BEGIN EXCERPTED PASSAGE

However, because of a last-minute cancellation of a front-page ad in the main section of the paper, they were able to place their special offer ad. Even at the discounted rates, they were still asking something over R2 000 per person per night (and this was probably about six eight years ago).
The Saturday Star was the only place they ran this specific ad. Their entire inventory was sold by Tuesday. A similar price offer for another property, placed in another weekend newspaper, attracted just six phone calls and only two bookings. We have been told by travel agents that when they want to sell high-end products, like round-the-world cruise, their publication of choice is Saturday Star Travel. Must be a market for them in that niche..
Every week, more than 100 000 people take out their own money to buy this newspaper. That’s some market, Mr Bruce – at least compared to the one-tenth of that you managed to garner.
And every week, advertisers buy space. Both groups must be getting something which satisfies them. Or at least which satisifies them a lot more than the offering provided by The Weekender.
Having said that, the weekend market in this country is tough.
In the late 1990s, we were told by experts that Saturday papers were growing in circulation all around the world. That was obviously before the internet got up a head of steam. However, that was in countries on the northern hemisphere, where weather is often bad and people stay indoors on the weekends.

END EXCERPTED PASSAGE

_WORK ORDER A:_
Using the passage on weekend newspapers, explain in one or two sentences what made it possible for the special offer ad to be placed.
_WORK ORDER B:_
List every publication that the passage on weekend newspapers mentions by name.
_WORK ORDER C:_
According to the passage on weekend newspapers, how many phone calls and how many bookings came from the similar price offer placed for another property?

BEGIN EXTRACTED RECORDS

As 12.117 -4.264 -10.643
As 17.884 -4.22 -10.567
As 19.151 -0.511 -10.575
As 12.058 3.046 -10.593
As 17.81 3.101 -10.645
Zn 14.519 -2.869 -10.468
Zn 14.446 4.405 -10.487
Zn 8.758 -2.728 -10.418
Zn 16.955 0.804 -10.369
Zn 11.095 0.796 -10.305
Zn 8.652 4.501 -10.322
As 12.992 -1.007 -10.088
Zn 17.186 -2.72 -8.672
Zn 11.688 -2.606 -8.714
Zn 13.96 0.78 -8.701
Zn 11.671 4.434 -8.599
Zn 17.23 4.434 -8.611
Zn 8.285 0.897 -8.523
As 15.013 -4.174 -8.375
As 9.34 -3.98 -8.446
As 14.96 3.033 -8.44
As 9.296 3.126 -8.352
Zn 8.386 -6.318 -8.345
As 16.2 -0.496 -8.34
As 10.445 -0.459 -8.223
As 7.659 -2.845 -7.026
As 13.42 -3.105 -6.852
As 6.373 0.588 -6.791
As 12.118 0.553 -6.779
As 13.448 4.085 -6.849
As 7.715 4.197 -6.825
Zn 5.383 -4.45 -6.558
Zn 11.166 -4.357 -6.635
Zn 14.35 -0.834 -6.557
Zn 11.112 2.744 -6.588
Zn 5.374 2.793 -6.59
Zn 8.668 -0.677 -6.506
Zn 7.71 -4.26 -5.05
Zn 8.221 2.718 -4.874
Zn 14.002 -4.483 -4.845
Zn 5.896 -0.835 -4.8
Zn 14.039 2.749 -4.822
Zn 11.634 -0.769 -4.739
As 10.642 -2.944 -4.592
As 10.717 4.081 -4.587
As 4.93 4.165 -4.59
As 4.825 -3.034 -4.526
As 3.611 0.491 -4.512
As 9.324 0.558 -4.494
As 7.723 -0.587 -3.057
As 13.423 -0.466 -2.88
Zn 5.461 0.799 -2.802
Zn 11.163 0.808 -2.695
Zn 8.388 0.774 -1.079
As 5.057 -0.607 -0.792
As 10.532 -0.594 -0.738

One interstitial As atom (As33Zn32, charge +2, atomic moments summing to 0.6 μB), loosely relaxed in r2SCAN:
65
Lattice="11.3512 0 0 5.6756 -7.2401 -7.5616 5.6756 7.2401 -7.5616" pbc="T T T"
As 12.358 0.108 -14.529
As 17.84 0.512 -14.359
Zn 20.132 -0.872 -14.11
Zn 11.544 -0.93 -12.356
Zn 17.333 -0.932 -12.394
Zn 14.162 2.706 -12.194
As 15.057 0.431 -12.128
As 9.355 0.551 -12.145
As 12.122 -4.187 -10.596
As 17.789 -4.186 -10.635
As 19.133 -0.567 -10.63
As 13.389 -0.539 -10.638
As 17.778 3.015 -10.622
As 12.106 3.103 -10.51
Zn 8.699 -2.837 -10.373
Zn 14.353 -2.759 -10.427
Zn 16.869 0.742 -10.374
Zn 11.123 0.841 -10.337
Zn 14.391 4.468 -10.276
Zn 8.528 4.454 -10.153
Zn 17.213 -2.785 -8.728
Zn 11.501 -2.821 -8.624
Zn 8.315 0.772 -8.607
Zn 13.985 0.805 -8.621
Zn 17.245 4.378 -8.582
As 14.892 -4.137 -8.477
Zn 11.594 4.433 -8.502
As 9.309 -4.253 -8.369
As 10.569 -0.588 -8.35
As 16.238 -0.568 -8.343
As 9.315 2.998 -8.327
As 14.996 3.034 -8.328
As 7.661 -3.123 -7.016
As 13.333 -3.109 -6.836
As 6.466 0.475 -6.836
As 12.13 0.481 -6.838
As 7.748 4.058 -6.815
As 13.435 4.125 -6.799
Zn 11.101 -4.532 -6.575
Zn 14.358 -0.858 -6.568
Zn 5.461 2.705 -6.551
Zn 11.163 2.705 -6.567
Zn 8.757 -0.851 -6.512
Zn 8.943 6.201 -6.546
Zn 16.032 -3.458 -6.449
As 6.416 -5.082 -5.901
Zn 13.966 -4.457 -4.781
Zn 11.542 -0.861 -4.836
Zn 5.968 -0.753 -4.762
Zn 8.302 2.717 -4.815
Zn 13.981 2.723 -4.83
As 10.575 -3.12 -4.588
As 3.621 0.503 -4.574
As 4.884 4.087 -4.56
As 10.574 4.113 -4.61
As 9.333 0.507 -4.53
As 4.808 -2.801 -4.142
As 13.355 -0.551 -3.069
As 7.768 -0.526 -2.991
Zn 5.45 0.842 -2.776
Zn 11.186 0.831 -2.788
Zn 2.805 0.711 -1.121
Zn 8.315 0.828 -0.982
As 10.56 -0.597 -0.858
As 4.989 -0.588 -0.782

Zn in place of one As atom (As31Zn33, charge +1), relaxed in r2SCAN:
64
Lattice="11.3512 0 0 5.6756 -7.2401 -7.5616 5.6756 7.2401 -7.5616" pbc="T T T"
Zn 11.992 0.331 -14.441
As 17.806 0.535 -14.32
Zn 20.182 -0.82 -14.113
Zn 14.306 -0.745 -14.017
Zn 17.24 -0.824 -12.322
Zn 11.658 -0.898 -12.22
As 9.37 0.549 -12.099
As 15.008 0.567 -12.045
As 17.813 -4.144 -10.609
As 19.113 -0.523 -10.596
As 17.81 3.091 -10.575
As 12.133 -4.148 -10.548
As 13.458 -0.536 -10.525
As 12.141 3.093 -10.542
Zn 8.72 -2.778 -10.365
Zn 14.465 -2.778 -10.291
Zn 11.152 0.868 -10.28
Zn 16.841 0.86 -10.298
Zn 8.687 4.453 -10.292
Zn 14.474 4.526 -10.261
Zn 11.58 -2.757 -8.565
Zn 17.25 -2.757 -8.645
Zn 8.326 0.853 -8.583
Zn 17.231 4.503 -8.598
Zn 13.983 0.859 -8.532
Zn 11.598 4.44 -8.537
As 14.962 -4.238 -8.306
As 9.306 -4.126 -8.325
As 10.573 -0.538 -8.302
As 16.256 -0.536 -8.324
As 9.294 3.118 -8.282
As 14.989 3.076 -8.305
As 7.686 -3.155 -6.786
As 13.409 -3.104 -6.806
As 6.465 0.506 -6.8
As 12.123 0.536 -6.775
As 7.695 4.191 -6.776
As 13.432 4.188 -6.792
Zn 14.387 -0.859 -6.553
Zn 5.499 2.772 -6.584
Zn 11.152 -4.465 -6.55
Zn 5.395 -4.275 -6.536
Zn 8.685 -0.841 -6.544
Zn 11.141 2.774 -6.542
Zn 13.987 -4.465 -4.79
Zn 5.846 -0.823 -4.791
Zn 11.498 -0.836 -4.796
Zn 8.314 2.817 -4.771
Zn 13.991 2.764 -4.83
Zn 8.309 -4.449 -4.726
As 3.616 0.52 -4.555
As 4.919 4.118 -4.554
As 10.585 4.175 -4.565
As 4.881 -3.068 -4.46
As 10.585 -3.088 -4.548
As 9.266 0.552 -4.55
As 7.67 -0.543 -3.063
As 13.381 -0.541 -3.012
Zn 5.481 0.85 -2.754
Zn 11.133 0.886 -2.81
Zn 2.95 0.852 -1.242
Zn 8.255 0.758 -1.035
As 10.489 -0.549 -0.934
As 4.929 -0.571 -0.691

END EXTRACTED RECORDS

_YOUR RESPONSE A:_
A front-page ad in the main section of the paper was canceled at the last minute, and because of that cancellation the special offer ad could be placed.

_YOUR RESPONSE B:_
The Saturday Star, Saturday Star Travel, The Weekender

_YOUR RESPONSE C:_
Six phone calls and two bookings.